• **Work request**
Each line from the beginning of the entries below through the line that includes "Al4PAs3 (R3m) was" must be returned exactly as given.

• **Data supplied**
# # # #
DFT results

Al4PAs3 (R3m) was studied in PBEsol, where its elastic constant C13 equals 40.09 GPa, its elastic constant C33 equals 146.9 GPa, its elastic constant C44 equals 36.00 GPa, its Poisson's ratio (Hill average) equals 0.271, its Vickers hardness (empirical estimate) equals 6.170 GPa and its longitudinal speed of sound in a polycrystal equals 6.198 km/s.
WTiN (P3m1) was studied in r²SCAN, where its elastic constant C13 equals 197.1 GPa, its elastic constant C33 equals 462.8 GPa, its elastic constant C44 equals 123.9 GPa, its Drude plasma energy (mean over directions) equals 5.538 eV, its Drude plasma energy (in the basal plane) equals 5.374 eV and its Drude plasma energy (along c) equals 5.853 eV.
Within PBEsol, TiSi2C3 (I-4m2) is found to have an elastic constant C13 of 139.4 GPa, an elastic constant C33 of 327.0 GPa, an elastic constant C44 of 66.13 GPa, a Poisson's ratio (Hill average) of 0.320, a longitudinal speed of sound in a polycrystal of 9.439 km/s and a transverse speed of sound in a polycrystal of 4.859 km/s.
Within r²SCAN, Al2AsSb (P-4m2) is found to have an elastic constant C13 of 46.93 GPa, an elastic constant C33 of 99.39 GPa, an elastic constant C44 of 47.93 GPa, a Poisson's ratio (Hill average) of 0.255, a Vickers hardness (empirical estimate) of 5.710 GPa and a longitudinal speed of sound in a polycrystal of 5.366 km/s.
2H-tin(IV) sulfide (P-3m1) (biaxial ε∥ = -1%, (0001) plane) was studied in PBE+D3(BJ), where its elastic constant C13 equals 13.90 GPa, its elastic constant C33 equals 31.46 GPa, its elastic constant C44 equals 10.47 GPa, its energy relative to the unstrained cell equals 2.286 meV/atom and its Poisson's ratio (Hill average) equals 0.242. In experiments on unstrained SnS2 (2H (also labelled 1T), trigonal berndtite, P-3m1), the C33 is 39 GPa (single crystal, 295 K, rho*v_L^2 from time-domain Brillouin scattering velocity).
Within PBEsol, AlBPSb (P3m1) is found to have an elastic constant C13 of 33.20 GPa, an elastic constant C33 of 224.8 GPa, an elastic constant C44 of 41.58 GPa, a Poisson's ratio (Hill average) of 0.234, a Vickers hardness (empirical estimate) of 8.854 GPa and a longitudinal speed of sound in a polycrystal of 6.417 km/s.
Cu2RhPt (I4/mmm) was studied in PBEsol, where its elastic constant C13 equals 204.6 GPa, its elastic constant C33 equals 236.2 GPa, its elastic constant C44 equals 108.0 GPa, its Drude plasma energy (mean over directions) equals 5.535 eV, its Drude plasma energy (in the basal plane) equals 5.815 eV and its Drude plasma energy (along c) equals 4.927 eV.
Within r2SCAN+SOC, PdRuSi2 (P4/mmm) is found to have an elastic constant C13 of 185.5 GPa, an elastic constant C33 of 225.2 GPa, an elastic constant C44 of 50.15 GPa, a Poisson's ratio (Hill average) of 0.385, a longitudinal speed of sound in a polycrystal of 5.803 km/s and a transverse speed of sound in a polycrystal of 2.511 km/s.
Within r²SCAN, Nb2Ta (I4/mmm) (keeping the TaMo2 lattice) is found to have an elastic constant C13 of 202.6 GPa, an elastic constant C33 of 371.0 GPa, an elastic constant C44 of 42.44 GPa, a Drude plasma energy (mean over directions) of 9.001 eV, a Drude plasma energy (in the basal plane) of 9.326 eV and a Drude plasma energy (along c) of 8.311 eV.
LiBPbO4 (I-4) was studied in PBEsol, where its elastic constant C13 equals 60.01 GPa, its elastic constant C33 equals 92.91 GPa, its elastic constant C44 equals 39.62 GPa, its Poisson's ratio (Hill average) equals 0.310, its longitudinal speed of sound in a polycrystal equals 4.561 km/s and its transverse speed of sound in a polycrystal equals 2.393 km/s.
Ta2CuAl (P4/mmm) was studied in PBEsol, where its elastic constant C13 equals 132.0 GPa, its elastic constant C33 equals 246.9 GPa, its elastic constant C44 equals 120.7 GPa, its Drude plasma energy (mean over directions) equals 4.888 eV, its Drude plasma energy (in the basal plane) equals 5.542 eV and its resistivity times mean free path, ρλ (mean over directions) equals 10.35 10⁻¹⁶ Ω m².
Within PBEsol, wurtzite zinc(II) sulfide (P6_3mc) (at 2.5 gigapascals) is found to have an elastic constant C13 of 57.55 GPa, an elastic constant C33 of 161.3 GPa, an elastic constant C44 of 27.61 GPa, a Poisson's ratio (Hill average) of 0.335, a longitudinal speed of sound in a polycrystal of 5.568 km/s and a transverse speed of sound in a polycrystal of 2.776 km/s. As measured, ZnS (P63mc) at ambient pressure has a C13 of 50.9 GPa, a C33 of 140 GPa (single crystal, ultrasonic), a C44 of 28.6 GPa and a Poisson's ratio of 0.31 (single crystal). As measured, ZnS (sphalerite, F-43m) at ambient pressure has a longitudinal speed of sound of 5.31 km/s (mean value for mineral) and a transverse speed of sound of 2.56 km/s (mean value for mineral).
Within PBEsol, TiSiC2 (P3m1) is found to have an elastic constant C13 of 136.5 GPa, an elastic constant C33 of 187.4 GPa, an elastic constant C44 of 71.88 GPa, a Poisson's ratio (Hill average) of 0.311, a longitudinal speed of sound in a polycrystal of 8.847 km/s and a transverse speed of sound in a polycrystal of 4.634 km/s.
BaMg2Sb2 (P-3m1) was studied in PBEsol, where its elastic constant C13 equals 22.96 GPa, its elastic constant C33 equals 68.04 GPa, its elastic constant C44 equals 29.09 GPa, its Poisson's ratio (Hill average) equals 0.233, its longitudinal speed of sound in a polycrystal equals 4.051 km/s and its transverse speed of sound in a polycrystal equals 2.391 km/s.
Within r²SCAN, AlCu2Pt (P-3m1) is found to have an elastic constant C13 of 108.3 GPa, an elastic constant C33 of 304.2 GPa, an elastic constant C44 of 59.51 GPa, a Drude plasma energy (mean over directions) of 6.564 eV, a Drude plasma energy (in the basal plane) of 7.415 eV and a Drude plasma energy (along c) of 4.389 eV.
TaZrB2 (P4/mmm) was studied in PBEsol, where its elastic constant C13 equals 78.72 GPa, its elastic constant C33 equals 492.7 GPa, its elastic constant C44 equals 101.1 GPa, its Drude plasma energy (mean over directions) equals 6.333 eV, its Drude plasma energy (in the basal plane) equals 6.327 eV and its Drude plasma energy (along c) equals 6.343 eV.
Within PBEsol, WGeSi (I4mm) is found to have an elastic constant C13 of 101.1 GPa, an elastic constant C33 of 454.7 GPa, an elastic constant C44 of 177.2 GPa, a Drude plasma energy (mean over directions) of 2.799 eV, a Drude plasma energy (in the basal plane) of 2.619 eV and a Drude plasma energy (along c) of 3.126 eV.
AlBAs2 (P-4m2) was studied in PBEsol, where its elastic constant C13 equals 62.22 GPa, its elastic constant C33 equals 188.6 GPa, its elastic constant C44 equals 73.32 GPa, its Poisson's ratio (Hill average) equals 0.233, its Vickers hardness (empirical estimate) equals 9.373 GPa and its longitudinal speed of sound in a polycrystal equals 6.412 km/s.
lithium carbodiimide (Li2CN2) (I4/mmm) was studied in PBEsol, where its elastic constant C13 equals 43.70 GPa, its elastic constant C33 equals 139.5 GPa, its elastic constant C44 equals 6.43 GPa and its Poisson's ratio (Hill average) equals 0.365.
Within r²SCAN, TiRu2Ta (P4/mmm) is found to have an elastic constant C13 of 198.8 GPa, an elastic constant C33 of 354.5 GPa, an elastic constant C44 of 95.27 GPa, a Poisson's ratio (Hill average) of 0.338, a longitudinal speed of sound in a polycrystal of 5.598 km/s and a transverse speed of sound in a polycrystal of 2.772 km/s.
TaTiCN (P4/mmm) was studied in r²SCAN, where its elastic constant C13 equals 136.8 GPa, its elastic constant C33 equals 698.3 GPa, its elastic constant C44 equals 180.8 GPa, its Drude plasma energy (mean over directions) equals 7.698 eV, its Drude plasma energy (in the basal plane) equals 7.758 eV and its Drude plasma energy (along c) equals 7.578 eV.
Sn2CuPd (P-3m1) was studied in PBEsol, where its elastic constant C13 equals 80.59 GPa, its elastic constant C33 equals 170.9 GPa, its elastic constant C44 equals 62.83 GPa, its Drude plasma energy (mean over directions) equals 7.289 eV, its Drude plasma energy (in the basal plane) equals 7.761 eV and its Drude plasma energy (along c) equals 6.237 eV.
NbTaC2 (P-4m2) was studied in PBEsol, where its elastic constant C13 equals 182.2 GPa, its elastic constant C33 equals 318.0 GPa, its elastic constant C44 equals 79.98 GPa, its Drude plasma energy (mean over directions) equals 5.650 eV, its Drude plasma energy (in the basal plane) equals 5.702 eV and its Drude plasma energy (along c) equals 5.545 eV.
Within r²SCAN, TaIrNiAl (P4mm) is found to have an elastic constant C13 of 171.2 GPa, an elastic constant C33 of 345.4 GPa, an elastic constant C44 of 141.8 GPa, a Poisson's ratio (Hill average) of 0.290, a longitudinal speed of sound in a polycrystal of 5.281 km/s and a transverse speed of sound in a polycrystal of 2.872 km/s.
TaCoNiAl (P4mm) was studied in r²SCAN, where its elastic constant C13 equals 157.3 GPa, its elastic constant C33 equals 318.0 GPa, its elastic constant C44 equals 137.5 GPa, its Poisson's ratio (Hill average) equals 0.293, its longitudinal speed of sound in a polycrystal equals 5.680 km/s and its transverse speed of sound in a polycrystal equals 3.071 km/s.
Within PBEsol, GaCuAg (P3m1) is found to have an elastic constant C13 of 80.40 GPa, an elastic constant C33 of 192.8 GPa, an elastic constant C44 of 24.76 GPa, a Drude plasma energy (mean over directions) of 8.416 eV, a Drude plasma energy (in the basal plane) of 8.504 eV and a Drude plasma energy (along c) of 8.239 eV.
Within PBEsol, InPS4 (I-4) is found to have an elastic constant C13 of 19.33 GPa, an elastic constant C33 of 32.82 GPa, an elastic constant C44 of 18.85 GPa, a Poisson's ratio (Hill average) of 0.250, a longitudinal speed of sound in a polycrystal of 3.450 km/s and a transverse speed of sound in a polycrystal of 1.993 km/s. Experiment gives it a C13 of 26.6 GPa (Brillouin scattering), a C33 of 40.7 GPa (Brillouin scattering) and a C44 of 22.8 GPa (Brillouin scattering).
Within PBEsol, Au2Sc (I4/mmm) is found to have an elastic constant C13 of 102.1 GPa, an elastic constant C33 of 257.9 GPa, an elastic constant C44 of 64.29 GPa and a Poisson's ratio (Hill average) of 0.329.
T2-Al2MgC2 was studied in PBEsol, where its elastic constant C13 equals 48.40 GPa, its elastic constant C33 equals 228.3 GPa, its elastic constant C44 equals 89.35 GPa, its Poisson's ratio (Hill average) equals 0.221, its longitudinal speed of sound in a polycrystal equals 9.424 km/s and its transverse speed of sound in a polycrystal equals 5.642 km/s.
NbTiB (P3m1) was studied in r²SCAN, where its elastic constant C13 equals 68.49 GPa, its elastic constant C33 equals 230.1 GPa, its elastic constant C44 equals 46.32 GPa, its Drude plasma energy (mean over directions) equals 3.420 eV, its Drude plasma energy (in the basal plane) equals 3.930 eV and its resistivity times mean free path, ρλ (mean over directions) equals 13.90 10⁻¹⁶ Ω m².
zinc(II) oxide (ZnO) was studied in PBEsol, where its elastic constant C13 equals 112.0 GPa, its elastic constant C33 equals 216.3 GPa, its elastic constant C44 equals 35.30 GPa, its Poisson's ratio (Hill average) equals 0.377, its longitudinal speed of sound in a polycrystal equals 5.904 km/s and its transverse speed of sound in a polycrystal equals 2.624 km/s. In the lab, ZnO (P63mc) shows a C13 of 105 GPa (wurtzite), a C33 of 221 GPa (hexagonal, single crystal, 293 K, ultrasonic), a C44 of 42 GPa (wurtzite), a Poisson's ratio of 0.353 (wurtzite, single crystal, 298 K, Hill average from single-crystal constants, ultrasonic pulse), a longitudinal speed of sound of 6340 m/s and a transverse speed of sound of 2945 m/s (single crystal, thickness shear mode).
Mg2PI (R-3m) was studied in LDA, where its elastic constant C13 equals 22.69 GPa, its elastic constant C33 equals 85.62 GPa, its elastic constant C44 equals 17.79 GPa, its Poisson's ratio (Hill average) equals 0.264, its longitudinal speed of sound in a polycrystal equals 4.842 km/s and its transverse speed of sound in a polycrystal equals 2.741 km/s.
# # # #
• **Final answer**
DFT results

Al4PAs3 (R3m) was studied in PBEsol, where its elastic constant C13 equals 40.09 GPa, its elastic constant C33 equals 146.9 GPa, its elastic constant C44 equals 36.00 GPa, its Poisson's ratio (Hill average) equals 0.271, its Vickers hardness (empirical estimate) equals 6.170 GPa and its longitudinal speed of sound in a polycrystal equals 6.198 km/s.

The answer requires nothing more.